How can employees start a strong relationship with their new managers – either due to quiet hiring or a new job?

JVP: Regardless of whether a new manager is similar or vastly different from your prior manager, it’s important for people to establish a good relationship from the get-go. To create a strong foundation for the future, people can share insight into their personal preferences for communication styles and tools with their new manager – whether it’s in-person, via email, phone, Slack or another means – and ask the manager how they prefer to collaborate. This will make sure the process of working together and sharing feedback is seamless. Second, I recommend that employees ask to set up regular one-on-one meetings for goal alignment, planning and to celebrate wins. This makes the working relationship even stronger. Finally, it’s critical to be authentic and respectful but also open and honest from the start. By striking this balance, new hires can set themselves up for success for the long term.

What questions should employees ask to make sure they are set for success in a new role?

JVP: Every employee should do their background research on the company and who they’ll be working for once they start. This includes checking LinkedIn and company resources to get a better understanding of the company’s direction, mission, and values and to understand leadership’s vision for the business. When meeting your new manager, be friendly, open, and honest about what you know and don’t know – no one expects a new hire to know everything from day one. Asking well-considered questions (answers to which you can’t find on the company site) can be a great way to start the conversation.

What HR and cultural trends should be on HR leaders’ minds in 2023?

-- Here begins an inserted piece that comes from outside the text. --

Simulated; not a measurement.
{"formula": "CsI2Br", "space_group": "Pnma", "property": "lattice thermal conductivity", "of": {"temperature_K": 300}, "method": {"name": "the phonons' Boltzmann equation with three-phonon, four-phonon and isotope scattering, and wave-like tunnelling between branches, on forces from r²SCAN+rVV10", "program": "The DFT code, phono3py 4.13 and FourPhonon 1.3, with our own scripts for the force constants", "known_error": "In our test of r²SCAN near 300 K on 7 crystals with such strongly damped phonons, it was typically a factor of 1.4 from the measured value, and mostly too low."}, "notes": ["The crystal is taken as perfectly ordered, and any mixing of its elements on one kind of site, as in a solid solution, would usually lower the conductivity, and greatly if their masses differ widely.", "The conductivity is a mean over directions, for the perfect lattice as it is at 0 K, whether or not that survives to this temperature.", "The force constants were fitted to the forces in 86 randomly displaced supercells, with Born charges found by perturbation theory with r²SCAN.", "The strongest bonds set the cubic forces' share, which says little of a loosely held atom.", "The carriers' medians are weighted by the heat that each mode carries, and that of the free path needn't be the product of the other two. These medians follow whichever modes still carry the heat, so more scattering can raise them.", "Branches are counted from the lowest at each wavevector.", "The phonons' mesh has 441 wavevectors, and a listed mode's share of the heat is that of all its equivalent wavevectors together. The modes nearest Γ also stand for the longer waves that the mesh misses, so their shares, and those of the lowest frequencies, depend on the mesh.", "Tunnelling between branches is in the conductivity, and is left out of the shares of the heat and of the medians.", "An element's sites are numbered in the order in which the structure lists them.", "Wavevectors q are in the reciprocal axes of the conventional cell.", "The values leave out spin–orbit coupling.", "The remaining notes are on the crystal's structure and ground state.", "The gap of a halide in r²SCAN+rVV10 is typically 25 to 35% too narrow, by our tests.", "With spin–orbit coupling a gap in r²SCAN+rVV10 is usually too narrow, so it needn't be nearer the real one than the gap without."], "caution": "Some of these results are doubtful; see the notes after them.", "structure": {"cell": {"a": 10.803, "b": 6.544, "c": 9.627}, "sites": [["Cs", "4c", 0.1642, 0.25, 0.0456], ["I", "4c", 0.1277, 0.25, 0.5476], ["I", "4c", 0.4254, 0.25, 0.7653], ["Br", "4c", 0.3365, 0.25, 0.3632]], "relaxed_in": "r²SCAN+rVV10", "starting_structure": "a calculated one from the Materials Project"}, "values": {"conductivity_W_per_m_K": 0.34, "conductivity_by_axis_W_per_m_K": {"a": 0.35, "b": 0.32, "c": 0.33}, "isotopically_pure_conductivity_W_per_m_K": 0.34, "conductivity_in_100_nm_grains_W_per_m_K": 0.3, "conductivity_by_axis_within_one_100_nm_grain_W_per_m_K": {"a": 0.32, "b": 0.29, "c": 0.3}, "frequency_below_which_heat_is_carried_in_100_nm_grains_cm-1": {"50%": 21, "90%": 52}, "percent_of_heat_by_the_lowest_three_branches_in_100_nm_grains": 61, "lattice_thermal_diffusivity_mm2_per_s": 0.35, "isochoric_heat_capacity_MJ_per_m3_K": 0.96, "heat_carriers": {"median_free_path_nm": 6.8, "median_speed_km_per_s": 1.1, "median_lifetime_ps": 5.7, "percent_of_heat_capacity_that_carries_half_the_heat": 1.5}, "frequency_below_which_heat_is_carried_cm-1": {"50%": 19, "90%": 51}, "percent_of_heat_by_frequency_cm-1": {"0 to 10": 21, "10 to 20": 33, "20 to 30": 20, "30 to 40": 10, "40 to 50": 6, "50 to 60": 6, "60 to 70": 2, "over 70": 3}, "percent_of_heat_by_branch": {"1": 26, "2": 19, "3": 21, "4": 3, "5": 3, "6": 3, "7 to 48": 25}, "modes_that_carry_the_most_heat": [{"branch": 3, "at": "q = (0, 0, 1/7)", "equivalent_wavevectors": 2, "frequency_cm-1": 10, "speed_km_per_s": 1.9, "lifetime_ps": 29, "percent_of_heat": 2.2}, {"branch": 3, "at": "q = (1/7, 1/9, 0)", "equivalent_wavevectors": 4, "frequency_cm-1": 14, "speed_km_per_s": 2.0, "lifetime_ps": 15, "percent_of_heat": 2.2}, {"branch": 3, "at": "q = (1/7, 0, 0)", "equivalent_wavevectors": 2, "frequency_cm-1": 9, "speed_km_per_s": 2.1, "lifetime_ps": 27, "percent_of_heat": 2.1}, {"branch": 3, "at": "q = (1/7, 1/9, 1/7)", "equivalent_wavevectors": 8, "frequency_cm-1": 18, "speed_km_per_s": 1.9, "lifetime_ps": 8.2, "percent_of_heat": 1.9}, {"branch": 1, "at": "q = (0, 1/9, 0)", "equivalent_wavevectors": 2, "frequency_cm-1": 6, "speed_km_per_s": 1.1, "lifetime_ps": 58, "percent_of_heat": 1.8}, {"branch": 1, "at": "q = (1/7, 0, 0)", "equivalent_wavevectors": 2, "frequency_cm-1": 5, "speed_km_per_s": 1.1, "lifetime_ps": 79, "percent_of_heat": 1.8}, {"branch": 3, "at": "q = (0, 1/9, 1/7)", "equivalent_wavevectors": 4, "frequency_cm-1": 15, "speed_km_per_s": 2.0, "lifetime_ps": 11, "percent_of_heat": 1.7}, {"branch": 3, "at": "q = (0, 1/9, 0)", "equivalent_wavevectors": 2, "frequency_cm-1": 12, "speed_km_per_s": 2.1, "lifetime_ps": 15, "percent_of_heat": 1.6}], "heat_capacity_weighted_anharmonic_linewidth_percent_of_frequency": 6.1, "cubic_forces_at_classical_thermal_displacements_percent_of_harmonic": 27, "four_phonon_percent_of_heat_carrying_phonons_scattering": 12, "tunnelling_percent_of_conductivity": 27}, "ground_state": {"method": "r²SCAN+rVV10", "program": "dft", "energy_above_hull_meV_per_atom": 0, "magnetic_order": "none"}, "notes_on_the_results": {"notes": ["The conductivity would be 11% higher without four-phonon scattering, and unchanged in the relaxation-time approximation.", "Our own correction for the longest sound waves, which phono3py's mesh samples poorly, gives 8% of the conductivity.", "The grains' walls are taken to scatter every phonon. The conductivity in grains includes 0.09 W/(m K) of tunnelling, which was calculated again with the walls' scattering added to the modes' widths. The values by axis within one grain include tunnelling.", "Tunnelling isn't calculated again for the mean values without four-phonon scattering and with one isotope of each element, but is held at 0.09 W/(m K).", "By the fitted force constants, the lowest optical mode at Γ is 29 cm⁻¹, moving the atoms mostly along b, with 47% of its kinetic energy on Cs, 33% on Br and 20% on I (11% on I2); and the lowest mode of the waves that double the cell, at q = (1/2, 0, 1/2), is 17 cm⁻¹, with 42% of its kinetic energy on Cs, 37% on I (25% on I2 and 12% on I1) and 21% on Br. Under 40 cm⁻¹ the fit can be off by tens of cm⁻¹, and can hide a weak instability. A mode can be low because its atoms are heavy, so these shares needn't show which atom is held most loosely.", "At 300 K its phonons are strongly damped. Heat then also shifts their frequencies, which is left out, and can change the value by a third or more.", "A separate calculation of its harmonic spectrum, by frozen waves, found no imaginary mode at its own wavevectors."]}, "run_times": {"this_property": ["Drawing of randomly displaced supercells: 2 s on 4 vCPUs (AMD EPYC).", "r²SCAN+rVV10 single point, 90 runs: from 7 s (48 atoms, 2 k-points) to 57 s (80 atoms, 4 k-points) on 16 vCPUs (Intel Xeon), summing to 38 min.", "r²SCAN DFPT permittivity and Born charges with their ground state (16 atoms, 24 k-points, further k-points of its own for the field's response): 32 s on 16 vCPUs (Intel Xeon).", "phono3py and FourPhonon, phonon Boltzmann transport with three-phonon scattering and randomly sampled four-phonon processes, after a fit of force constants to given forces (16 atoms, 441 three-phonon q-points): 2.6 min on 16 vCPUs (Intel Xeon).", "Together these used 11 vCPU-hours."]}}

JVP: In an uncertain macroeconomic climate, we usually see less job movement and decreases in resignations. However, recent survey results (from Leapsome, as well as from Monster and LinkedIn) point to the opposite phenomenon: employees still have plans to change jobs, highlighting that workers have little interest in a wait-and-see approach to a tech industry swelling with layoffs and feel more confident taking things into their own hands. To identify and address disengagement early, companies need to ensure that they are investing in their employee listening programs and internal communications, for example, by conducting well-structured engagement surveys and following through with action plans to address its causes.

Forward-thinking CEOs and HR leaders understand that employee engagement drives productivity and in turn helps build a resilient and high-performing organization. Beyond continued focus on engagement, I think recently named but ever-present concepts like quiet hiring and quiet promoting will play a significant role in the labor market this year. So, HR leaders should be thinking about how they can implement these solutions in a sustainable and scalable way if they plan to do so.